58Each party believed that those terms reflected its own understanding of the situation. However, there was no actual discussion of what the Social Contract terms might mean for the under 30's. Ms. Hoermann regarded those terms as a guarantee of a 3 per cent raise in 1994. Mr. Frappier regarded that raise as a continuing possibility, that was still subject, as before, to the budgeting exercise that was to take place later in the fall. But it does not appear that either party focused specifically on the issue of the treatment of under 30's in 1994, nor did the Library seek clarification from the City of the meaning of the plan whose terms it was purportedly "borrowing".
59How does the "borrowed" City/CUPE Social Contract plan actually deal with under 30's? Are the City's under 30's to get a salary increase beginning in January 1994 (OPLEA's current claim against the Library)? The situation is somewhat ambiguous because as we have already noted, the City does not have regular employees in this salary category.
60The parties are agreed that, if called to testify, Mr. Carter, a union official, would recount his discussion during the City/CUPE Social Contract discussions with Joe Potter a City official. This is what Mr. Carter would say:
Mr. Carter will say that Joe Potter, spokesperson for the City in the local agreement negotiations, specifically agreed that the City will pay the 3% wage increase, and'or any applicable increments to all employees in the "under 30" category. However the parties have also agreed that it is difficult to predict with any accuracy the annual earnings of employees within this category. As a result, the parties have agreed to wait until the end of the year, when it will be clear how much these employees have earned. At that point, if there are any employees in the "under 30" category, the City will pay them their 3% and/or their increments, to bring their earnings up to a maximum of $30,000.
Any payments to the City's under 30's would have to await an assessment of the situation at the end of 1994.
61There were no similar discussions between OPLEA and the Library, nor any express undertaking about how the under 30's would be treated, nor even an express indication that the Library would treat its under 30's, the way the City dealt with its own under 30's.
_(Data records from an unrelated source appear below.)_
Rough figures, taken from calculations and perturbed at random

Task: estimate the approximate hybrid DFT (HSE06) result for a nearest-neighbor Ba_Hf–Sn_Hf pair in m-hafnium oxide (remark: some electrons of Ba_Hf–Sn_Hf(-4) may be the host's own; the host may rearrange around Ba_Hf–Sn_Hf(-4)).
Answer: (-2/-4) CTL below the CBM 0.2 eV

Q: What does approximate hybrid DFT (HSE06) give for O vacancy in rhombohedral LaAlO3 [R-3c]?
A: The (+2/+1) CTL below the CBM is 1.74 eV.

Estimated by a model fitted to DFT

HfSiO4 (I41/amd), As on Hf's site next to N on O's site
functional: ML-estimated HSE06
complex binding energy (As_{Hf}^{-3} + N_{O}^{-1} ⇌ (As_{Hf}–N_{O})^{-4}, positive means attraction): -0.85 eV

zinc-blende silicon carbide, Ti–Sn complex (Ti_{Si}–Sn_{C})
functional: estimated HSE06
complex binding energy (neutral defects, positive means attraction): 0.45 eV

Estimated by a model fitted to DFT

At the estimated r2SCAN+rVV10 level, NbGe2 (0001) [P6222] deposited on Fe2O3 (0001) [R-3c] (remark: this method failed a lab check: work of separation) shows a work of separation of 2.13 J/m².
According to estimated r2SCAN+rVV10, W (100) [Im-3m] deposited on Cu2SnTe3 (101) [Imm2] has a work of separation of 2.96 J/m².
At the estimated r2SCAN+rVV10 level, P42/mnm CrO2(100) on Pnma LaYO3(100) (remark: this method failed a lab check: work of separation) shows a work of separation of 1.95 J/m².
According to estimated r2SCAN+rVV10, Fd-3m Si(100) on Fm-3m KH(110) has a work of separation of 1.52 J/m².
According to estimated r2SCAN+rVV10, Cu (100) [Fm-3m] deposited on AuSn4 (010) [Ccce] has a work of separation of 2 J/m².
According to estimated r2SCAN+rVV10, Cu (100) [Fm-3m] deposited on HfSe3 (001) [P21/m] (remark: this method failed a lab check: work of separation) has a work of separation of 1.36 J/m².
According to estimated r2SCAN+rVV10, La (100) [Fm-3m] deposited on K (110) [Im-3m] has a work of separation of 0.5 J/m².
At the estimated r2SCAN+rVV10 level, Ag (111) [Fm-3m] deposited on PtIn2 (110) [Fm-3m] shows a work of separation of 1.84 J/m².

And the comparison is a little artificial in any event because the City may have no under 30's; and if it does, they will not get a salary adjustment until the end of 1994. Finally, there is no reason to doubt the Library's general situation (underlined by the experience of the previous year): the Library can only pay in salary, sums that the City provides and authorizes.
62In the course of this proceeding, we heard no direct evidence from City officials. There is, therefore, no direct evidence that the City, as funding agency for the Library, ever considered the Library's Social Contract discussions, or ever turned its mind to the economic treatment of under 30's, or ever considered the number of under 30's on the Library employment rolls. However, in late fall of 1993 the City did impose budget restrictions (as it had done in the past) which had an impact on the Library's work force.
63From May until October 1993 (and quite apart from Social Contract discussions) the Library was working on its 1994 operating budget, which was to be submitted to the City for its approval or revision, as had been done in the past. As late as July 1993, the Library still anticipated that the City's budgetary needs could be met by a modest tax increase. Among other things, such tax increase, levied by the City would fund the Library's request for the 3 per cent COLA that its employees were expecting to receive in 1994. Later, the likelihood of a tax increase receded and the Library's expectations were reduced accordingly - hence the equivocation and talk of "possibilities" and warnings about budget review to which we have already referred.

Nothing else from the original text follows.